NASA Space Place – NOAA’s Joint Polar Satellite System (JPSS) To Monitor Earth As Never Before

Poster’s Note: One of the many under-appreciated aspects of NASA is the extent to which it publishes quality science content for children and Ph.D.’s alike. NASA Space Place has been providing general audience articles for quite some time that are freely available for download and republishing. Your tax dollars help promote science! The following article was provided for reprinting in April, 2017.

By Ethan Siegel

2013february2_spaceplaceLater this year, an ambitious new Earth-monitoring satellite will launch into a polar orbit around our planet. The new satellite—called JPSS-1—is a collaboration between NASA and NOAA. It is part of a mission called the Joint Polar Satellite System, or JPSS.

At a destination altitude of only 824 km, it will complete an orbit around Earth in just 101 minutes, collecting extraordinarily high-resolution imagery of our surface, oceans and atmosphere. It will obtain full-planet coverage every 12 hours using five separate, independent instruments. This approach enables near-continuous monitoring of a huge variety of weather and climate phenomena.

JPSS-1 will improve the prediction of severe weather events and will help advance early warning systems. It will also be indispensable for long-term climate monitoring, as it will track global rainfall, drought conditions and ocean properties. 

The five independent instruments on board are the main assets of this mission:

* The Cross-track Infrared Sounder (CrIS) will detail the atmosphere’s 3D structure, measuring water vapor and temperature in over 1,000 infrared spectral channels. It will enable accurate weather forecasting up to seven days in advance of any major weather events.

* The Advanced Technology Microwave Sounder (ATMS) adds 22 microwave channels to CrIS’s measurements, improving temperature and moisture readings.

* Taking visible and infrared images of Earth’s surface at 750 meter resolution, the Visible Infrared Imaging Radiometer Suite (VIIRS) instrument will enable monitoring of weather patterns, fires, sea temperatures, light pollution, and ocean color observations at unprecedented resolutions.

* The Ozone Mapping and Profiler Suite (OMPS) will measure how ozone concentration varies with altitude and in time over every location on Earth’s surface. This can help us understand how UV light penetrates the various layers of Earth’s atmosphere.

* The Clouds and the Earth’s Radiant System (CERES) instrument will quantify the effect of clouds on Earth’s energy balance, measuring solar reflectance and Earth’s radiance. It will greatly reduce one of the largest sources of uncertainty in climate modeling.
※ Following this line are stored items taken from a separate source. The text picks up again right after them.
Estimates, from a fitted model

# ML-estimated elastic stiffness constant C11 [gigapascals]; ML-estimated coefficient of thermal conductivity [W m⁻¹ K⁻¹]; ML-estimated linear thermal expansion coefficient [ppm/°C]; ML-estimated volume per atom [Å³]
hexagonal KCu2 (P6_3/mmc, #194) | 67 54 27 22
A fitted model's guesses for known or invented materials.

According to ML-r2SCAN+rVV10, InGaSb2 (100) [zincblende (110)]/Si (100), lattice match 2 has an interface dipole of -0.48 eV.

formula; space group; method; mean linear thermal expansion coefficient at room temperature from r2SCAN [10⁻⁶/K]
Dy3AlC; Pm-3m; ML-r²SCAN, quasi-harmonic to first order; 7.5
Estimates from a network trained on simulations for known or invented materials (not calculations).

We ran ML-r²SCAN+rVV10 with HSE06 band edges on the Pmc2_1 ScAlN2(010) [wurtzite (10-10)]/R-3m MgB9N(10-11) heterojunction and found that its valence offset (film less substrate) is -1.22 eV.
We ran ML-r²SCAN+rVV10 on Ag2ZnSnO3Se (space group Cm) (remark: without LO-TO splitting) and found that its highest zone-center phonon is 616 cm⁻¹.
When Be3Al2GeSe4 (space group C2) is calculated with ML-r²SCAN+rVV10, the estimated band gap is 1.90 eV.
We ran ML-r²SCAN+U on CaV(AsO4)2 (space group C2/m) and found that its shear modulus is 48.4 GPa.
We ran ML-r2SCAN on Zr2CrCo3 (space group R-3m) and found that its formation energy is -0.12 eV per atom.
We ran ML-r²SCAN+rVV10 on chromium niobium selenide (Cr2NbSe6) (space group C2/m) and found that its shear modulus is 18.2 GPa.
We ran ML-r2SCAN on Ru alloyed with In (T = 600 K) and found that its free energy of segregation to grain boundaries is -0.74 eV.
We ran ML-r²SCAN with HSE06 band edges on interstitial Cs (Cs_i) in CsRb2Ga9 intermetallic (space group I-4m2) (remark: further charges may be stable) and found that its transition level above valence band (+1/0) is 0.59 eV.
We ran ML-r2SCAN on ScTi2In4 intermetallic (space group I4/mmm) and found that its bulk modulus is 85 GPa.
We ran ML-r2SCAN on Y2ZnRh4Ga3 intermetallic (space group P-4m2) and found that its estimated band gap is 0.00 eV.
When a neutral B vacancy in Ho2OsB6 (space group Pbam) (B-rich) is calculated with ML-r2SCAN, the formation energy is 2.49 eV.
When titanium gold oxide (Ti3AuO) (space group Cmcm) is calculated with ML-r2SCAN, the plasma frequency is 2.77 eV.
# ML estimates for real and hypothetical materials (not first-principles results)

## ScGa2Al (space group P4/mmm)
ML-r²SCAN results
plasma energy ħω_p: 6.61 eV

## Mg16Ti2Al13VPd (space group Fddd)
ML-r²SCAN results
plasma energy ħω_p: 2.52 eV

## Ir4SiP (space group F222)
ML-r²SCAN results
plasma energy ħω_p: 3.43 eV

## Fe3Sb16W3 (space group P-3m1)
ML-r²SCAN+rVV10 results
plasma energy ħω_p: 1.35 eV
Al2Se2O (space group I41md) by ML-r2SCAN+rVV10 shifted to the HSE06 gap => direct absorption at 589 nm 0.0 per μm
H3 O3 Tb1 (space group P63/m) by ML-r2SCAN shifted to the HSE06 gap => direct absorption at 589 nm 0.0 per μm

1. 1L h-BN in contact with Ti(101̄0): ML-r²SCAN+rVV10 unrelaxed work of separation 1.61 J/m²
2. CuNi₅(112̄) surface (C2/m): ML-r²SCAN work function 4.89 eV
3. TiIr on GaSb(001): ML-r²SCAN with HSE06 band edges (remark: this method failed a lab check) electron barrier 0.31 eV
4. Nb18V6Bi4Ir3Au (Cm): ML-r²SCAN shear modulus 65 GPa
5. LiSr3SbO6 (R-3c), (11-20) surface, from the bulk band edges: ML-HSE06 ionization energy 4.76 eV
6. Ge3Se2S (Pnma): ML-GW (G₀W₀@r²SCAN) estimated band gap 1.57 eV
7. Sc₂TiC₂(0001) surface (P3̄m1): ML-r²SCAN work function 4.10 eV
8. copper zinc germanium sulfide (Pmn2₁), Ni_Zn: ML-DD-RSH-CAM (remark: further charges may be stable) transition level above valence band (0/-1) 2.00 eV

Properties predicted by machine learning for materials that may not exist (not simulated directly)

Within an ML model of the study of adsorption in HSE06+D4 (starting from r2SCAN's structures), FeNiLa2 (001) in Amm2 is found to have a HSE06+D4 adsorption energy of oxygen of -2.43 eV.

Formula & Space group & Functional & Bare conduction-electron plasma energy Ep [eV] \\
\hline
K5Ce22UO45 & C2/m & ML-r²SCAN+U & 0.93 \\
Neural-network predictions for real and hypothetical materials (not simulated directly)

potassium disulfide (K2S2) (space group No. 189); ML-r2SCAN+rVV10 shifted to the HSE06 gap; n(E ⊥ c) at 589 nm 1.72
Fm-3m NaF(100) on I41/a HfGeO4(001); ML-r2SCAN+rVV10 with HSE06 band edges; conduction band offset (NaF relative to HfGeO4) 1.18 eV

Estimates from a network trained on simulations for possibly hypothetical materials

ML-r2SCAN with hybrid band edges run on amorphous Ti0.9Zr0.1O2 on monolayer WSe2 (remark: a learned potential made the glass; this method failed a lab check) finished: conduction-band offset ΔEc (insulator relative to the semiconductor) = -0.31 eV
ML-r2SCAN with hybrid band edges run on 3C-SiC with an a-B0.9Zn0.1O1.45 overlayer (remark: a learned potential made the glass; this method failed a lab check) finished: conduction-band offset ΔEc (insulator relative to the semiconductor) = 3.62 eV
ML-r2SCAN with hybrid band edges run on 4H-SiC with an a-Sc0.7Ta0.3O1.8 overlayer (remark: a learned potential made the glass; this method failed a lab check) finished: conduction-band offset ΔEc (insulator relative to the semiconductor) = 0.48 eV
ML-r2SCAN with hybrid band edges run on 4H-SiC with an a-Nb0.9Ge0.1O2.45 overlayer (remark: a learned potential made the glass; this method failed a lab check) finished: conduction-band offset ΔEc (insulator relative to the semiconductor) = -0.10 eV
## Fm-3m SrSe(100) on Pnma CsPbBr3(010)
ML-r2SCAN+rVV10 with HSE06 band edges results
valence band offset E_v(film) − E_v(substrate): 0.07 eV

## CdPtF6 in R-3, (10-11) surface
ML-r2SCAN+U results
ionisation energy: 7.97 eV

## 1L ZrS3 on a Cu3Au (111) electrode
ML-r2SCAN+rVV10 with HSE06 band edges results
remark: this method failed a lab check
n-type Schottky barrier height: 0.12 eV

## R-3m MgAl2Se4(0001) on P-3m1 MgO2H2(0001)
ML-r2SCAN+rVV10 with HSE06 band edges results
valence band offset E_v(film) − E_v(substrate): 0.40 eV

Q: What does ML-r²SCAN give for GaIrCoV (space group #216)?
A: The average sound velocity is 2.99 km s⁻¹.

Q: What does ML-r²SCAN give for TaTiCuO5 (space group #14)?
A: The average sound velocity is 2.77 km s⁻¹.

Q: What does ML-r2SCAN+U give for Rh3FeCu2O7 (space group #6)?
A: The average sound velocity is 3.02 km s⁻¹.

Task: estimate the ML-r²SCAN result for CuRh2Li3Y3 (space group #189).
Answer: average sound velocity 2.32 km s⁻¹

Task: estimate the ML-r²SCAN result for Sn2Mg3HfSr3Ge3 (space group #12).
Answer: average sound velocity 2.85 km s⁻¹

Task: estimate the ML-r2SCAN+rVV10 result for Si2H9N4O4P (space group #9).
Answer: average sound velocity 2.69 km s⁻¹

Task: estimate the ML-r²SCAN result for ordered NiGe0.75Sn0.25 (space group #11).
Answer: average sound velocity 3.06 km s⁻¹

Task: estimate the ML-r²SCAN result for PdIrLaP2 (space group #44).
Answer: average sound velocity 2.91 km s⁻¹

Q: What does ML-r²SCAN give for Zn40La9Ba6 (space group #71)?
A: The average sound velocity is 2.11 km s⁻¹.

Q: What does ML-r2SCAN+U give for Sn2CoBaF8 (space group #1)?
A: The average sound velocity is 2.00 km s⁻¹.

Q: What does ML-r2SCAN+U give for VOBrCl (space group #5)?
A: The average sound velocity is 2.39 km s⁻¹.

Task: estimate the ML-r²SCAN result for Sr3BiAg2O7 (space group #47).
Answer: average sound velocity 2.97 km s⁻¹

Q: What does ML-r²SCAN give for Co4Ga3AlBa (space group #189)?
A: The average sound velocity is 2.73 km s⁻¹.

Q: What does ML-r2SCAN+U give for Co2GaAlBaO7 (space group #14)?
A: The average sound velocity is 3.63 km s⁻¹.

Task: estimate the ML-r²SCAN result for Ta5Mo4Ir (space group Ibam).
Answer: average sound velocity 2.99 km s⁻¹

Q: What does ML-r²SCAN give for Sn8CrTiZr6 (space group #13)?
A: The average sound velocity is 3.04 km s⁻¹.

Task: estimate the ML-r²SCAN result for PtNiF6 (space group #163).
Answer: average sound velocity 2.57 km s⁻¹

Q: What does ML-r²SCAN give for GaPd2MnC (space group #1)?
A: The average sound velocity is 2.68 km s⁻¹.

Task: estimate the ML-r²SCAN result for Hf3Rh3Pd2N (space group P-62m).
Answer: average sound velocity 2.52 km s⁻¹

Q: What does ML-r²SCAN give for Mg2HfO4 (space group C2/m)?
A: The average sound velocity is 3.76 km s⁻¹.

Task: estimate the ML-r²SCAN result for ScBIrGa (space group #47).
Answer: average sound velocity 3.24 km s⁻¹

Q: What does ML-r2SCAN+rVV10 give for SnMgBa2Te5 (space group #36)?
A: The average sound velocity is 1.78 km s⁻¹.

Q: What does ML-r²SCAN give for HfHgSb (space group #129)?
A: The average sound velocity is 1.71 km s⁻¹.

Task: estimate the ML-r2SCAN+rVV10 result for SnMnNiSe3 (space group #34).
Answer: average sound velocity 2.16 km s⁻¹

Task: estimate the ML-r2SCAN+rVV10 result for Sn3Sr9N2 (space group #164).
Answer: average sound velocity 2.64 km s⁻¹

Task: estimate the ML-r²SCAN result for Rh2Ca3Ba4 (space group #12).
Answer: average sound velocity 1.56 km s⁻¹

Task: estimate the ML-r²SCAN result for ZnCo2AgSn (space group P-4m2).
Answer: average sound velocity 2.52 km s⁻¹

Task: estimate the ML-r²SCAN result for Ga4Zn3NiZr2 (space group #115).
Answer: average sound velocity 3.03 km s⁻¹

Task: estimate the ML-r2SCAN+rVV10 result for C9H7BrCuI3O2 (space group #2).
Answer: average sound velocity 1.53 km s⁻¹

Q: What does ML-r2SCAN+rVV10 give for C20H18CdI2O10 (space group #2)?
A: The average sound velocity is 1.92 km s⁻¹.

Q: What does ML-r²SCAN give for Pt10Mg5Si16 (space group #216)?
A: The average sound velocity is 3.25 km s⁻¹.

Task: estimate the ML-r²SCAN result for Ga3Co8Mn4Ge (space group #166).
Answer: average sound velocity 3.84 km s⁻¹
Crystal	Space group	System	Theory	Remark	Result
BaSc2(Sb2O7)2	P-1	-	ML-r2SCAN	-	low-frequency dielectric constant 12
orthorhombic Rb4Tl2TeO6	Pmn21	-	ML-r2SCAN	-	me* 0.9 m₀
Zr(0001)/K-terminated KMgF3(001) stack	-	-	ML-r²SCAN+rVV10 with HSE06 band edges	-	electron injection barrier 2.8 eV
amorphous Hf0.8Si0.2O1.71N0.19 on 4H-SiC	-	-	ML-r²SCAN with hybrid band edges	a learned potential made the glass; this method failed a lab check	CBO (barrier for electrons) 1.0 eV
amorphous In95Na5 oxide	-	-	ML-r²SCAN+rVV10	a learned potential made the glass	formation energy relative to the pure elements -1.8 eV/atom
ZrSi2/BP(110) Schottky junction	-	-	ML-r2SCAN	-	areal energy density of the interface 1.2 J/m^2
orthorhombic SrLaAgSi3	Fmmm	-	ML-r2SCAN	-	shear modulus μ 51 GPa
Ag(001)/Mo2B(101) stack	-	-	ML-r²SCAN+rVV10	this method failed a lab check	W_sep 2.7 J/m^2
orthorhombic CaMg2Zn(150)	Cmcm	-	ML-RPBE	-	RPBE-calculated hydrogen adsorption energy ΔE_H* -0.3 eV
AgC6XeF7	P-1	at 300 K	ML-r2SCAN	-	isotopically pure lattice thermal conductivity 1.1 W/m-K
BaTiO3–NaTa0.5Sb0.5O3 heterointerface, strained to SrTiO3 (001)	-	-	an ML model of a dielectric-dependent hybrid + SOC	this method failed a lab check	CBO (NaTa0.5Sb0.5O3 − BaTiO3) 1.1 eV
monoclinic Sr4Mg6Pt3Rh	C2/m	-	ML-r2SCAN	-	bulk modulus B 46 GPa
tetragonal Ba3Sr8Ge6Te9Se14	I4122	-	ML-r²SCAN+rVV10	-	effective mass of a hole (m*h) 0.8 m₀
cubic NaLaCoH6	F-43m	-	ML-r2SCAN	-	formation energy per atom -0.4 eV/atom
trigonal K2TeO3	P-3	H_i defect, in the growth that favours it most	ML-r²SCAN with HSE06 band edges	further charges may be stable	midgap formation energy 1.0 eV
amorphous Hf0.65Al0.18Zr0.17Ox	-	-	ML-r²SCAN+rVV10	a learned potential made the glass	density (d) 7.9 g/cc
triclinic Li8Ag25Po5Bi4Pd15	P1	-	ML-r2SCAN	-	plasma energy 3.0 eV
orthorhombic NCl3(001)	P212121	-	ML-r²SCAN+rVV10	-	E_vac − E_VBM 7.2 eV
trigonal CaRbIrF6	P-31c	-	ML-r2SCAN	-	bulk modulus B 35 GPa
tetragonal TmRhPd6(001)	P4/mmm	-	ML-r2SCAN	-	E_surf 1.7 J/m^2
amorphous Se46S54	-	-	ML-HSE06	a learned potential made the glass	estimated band gap excluding tail states 2.7 eV
crystalline NbRe on an amorphous HfO2 substrate	-	-	ML-r2SCAN	a learned potential made the glass; this method failed a lab check	Φm,eff 4.0 eV
monoclinic SrRh(PO4)2(001)	C2/m	-	ML-r2SCAN	-	E_surf 0.8 J/m^2
orthorhombic CuWO4	Pnma	-	ML-r²SCAN and HSE06	-	ε∞ 4.4
cubic Rh2AgSi(111)	Fm-3m	-	ML-r2SCAN	-	electron work function 4.4 eV
tetragonal BiOI(001) on cubic Y3Al5O12(110)	-	-	ML-r²SCAN+rVV10 with HSE06 band edges	-	VBO (BiOI − Y3Al5O12) -0.3 eV
TiSi on an amorphous Al2O3 substrate, interfacial oxygen 4.5 nm⁻²	-	-	ML-r2SCAN	a learned potential made the glass	W_sep (unrelaxed) 2.5 J/m^2
tetragonal Cr8FeCo6Si3Ge3(101)	P42/mmc	-	ML-r2SCAN	-	electron work function 4.3 eV
orthorhombic Ga4HfS8	Pmc21	-	ML-DD-r²SCANH with spin-orbit coupling	-	estimated band gap 2.6 eV
amorphous Ta0.62Hf0.3La0.08Ox	-	-	ML-r²SCAN+rVV10	a learned potential made the glass	density (d) 8.0 g/cc
amorphous Ga–Se–S (17 at.% Ga, 74 at.% Se and 9 at.% S)	-	-	ML-r²SCAN+rVV10	a learned potential made the glass	formation energy relative to the pure elements -0.2 eV/atom
monoclinic ordered Hf0.5Zr0.5PtSn(10-1)	Pm	-	ML-RPBE	-	RPBE-calculated hydrogen adsorption energy ΔE_H* -0.5 eV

orthorhombic Ca₁₂PuScIn₆ (space group #26) by ML-r²SCAN => plasma frequency 1.10 eV
tetragonal YMgPt₆ (space group #123) by ML-r²SCAN => plasma frequency 4.95 eV
monoclinic Be₃FeCo₇Cu (space group #8) by ML-r²SCAN => plasma frequency 5.07 eV
Ni5Zn2Be (space group I4/mmm) by ML-r²SCAN => plasma frequency 4.37 eV
trigonal Sc₂HfN₃ (space group #164) by ML-r²SCAN => plasma frequency 5.36 eV
tetragonal CaY₃Mg₄ (space group #123) by ML-r²SCAN => plasma frequency 3.29 eV
trigonal Ti₂Cu₁₂Si₃Pt₃Au (space group #156) by ML-r²SCAN => plasma frequency 3.04 eV
tetragonal Y₂TiZnAs₂O₂ (space group #115) by ML-r²SCAN => plasma frequency 2.25 eV
Y6InAs2Se3 (space group C2/m) by ML-r²SCAN+rVV10 => plasma frequency 3.01 eV
tetragonal Al₂V₄NiTeO₈ (space group #121) by ML-r²SCAN+rVV10 => plasma frequency 1.40 eV
TiRuP (space group Pnma) by ML-r²SCAN => plasma frequency 2.69 eV
orthorhombic RuAu₅Zn₆ (space group #65) by ML-r²SCAN => plasma frequency 5.45 eV
monoclinic Sr₂Rh₃Si₅ (space group #15) by ML-r²SCAN => plasma frequency 2.28 eV
Hf4FeCoSi2 (space group Pm) by ML-r²SCAN => plasma frequency 2.17 eV
Hf4GaC7 (space group I-4m2) by ML-r²SCAN => plasma frequency 3.74 eV
monoclinic Fe₂Pd₈Cu (space group #12) by ML-r²SCAN => plasma frequency 4.36 eV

compound	space group	case	method	remark	result
ZnNi2O5	Cmcm	(1 1 0)-oriented surface, from the bulk band edges	ML-HSE06	-	E_vac − E_VBM 6.42 eV
LiH (100)/Ba2TiO4 (10-1) junction	-	-	ML-r²SCAN+rVV10	this method failed a lab check	interface separation energy 0.69 J m-2
amorphous Al39Sr36Sb25 oxynitride with 11% N	-	-	ML-r2SCAN	a learned potential made the glass	estimated energy gap including band tails 2.88 eV
BeCr2HgWS6	P2_1/c	(0 0 1)-oriented surface	ML-r2SCAN	-	E_vac − E_VBM 5.20 eV
Ca2MgPb	Fm-3m	(111) surface	ML-r2SCAN	-	surface formation energy 0.62 J m-2
Cr2TeO6	Pbcn	(120) surface	ML-r2SCAN	-	surface formation energy 1.41 J m-2
BaAu2Zn2	P21/m	(100) surface	ML-r2SCAN	-	surface formation energy 0.73 J m-2
BaS (100)/PbS (111) junction	-	-	ML-r²SCAN+rVV10	this method failed a lab check	interface separation energy 0.49 J m-2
# Predictions of a model fitted to DFT for real and hypothetical materials

Crystal; Symmetry; Functional; Result
FeMg4 intermetallic; P4/mmm; ML-r²SCAN; intraband plasma frequency 4.83 eV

The information from this satellite will be important for emergency responders, airline pilots, cargo ships, farmers and coastal residents, and many others. Long and short term weather monitoring will be greatly enhanced by JPSS-1 and the rest of the upcoming satellites in the JPSS system.

Want to teach kids about polar and geostationary orbits? Go to the NASA Space Place: spaceplace.nasa.gov/geo-orbits/

This article was provided by the Jet Propulsion Laboratory, California Institute of Technology, under a contract with the National Aeronautics and Space Administration.

Caption: Ball and Raytheon technicians integrate the VIIRS Optical and Electrical Modules onto the JPSS-1 spacecraft in 2015. The spacecraft will be ready for launch later this year. Image Credit: Ball Aerospace & Technologies Corp.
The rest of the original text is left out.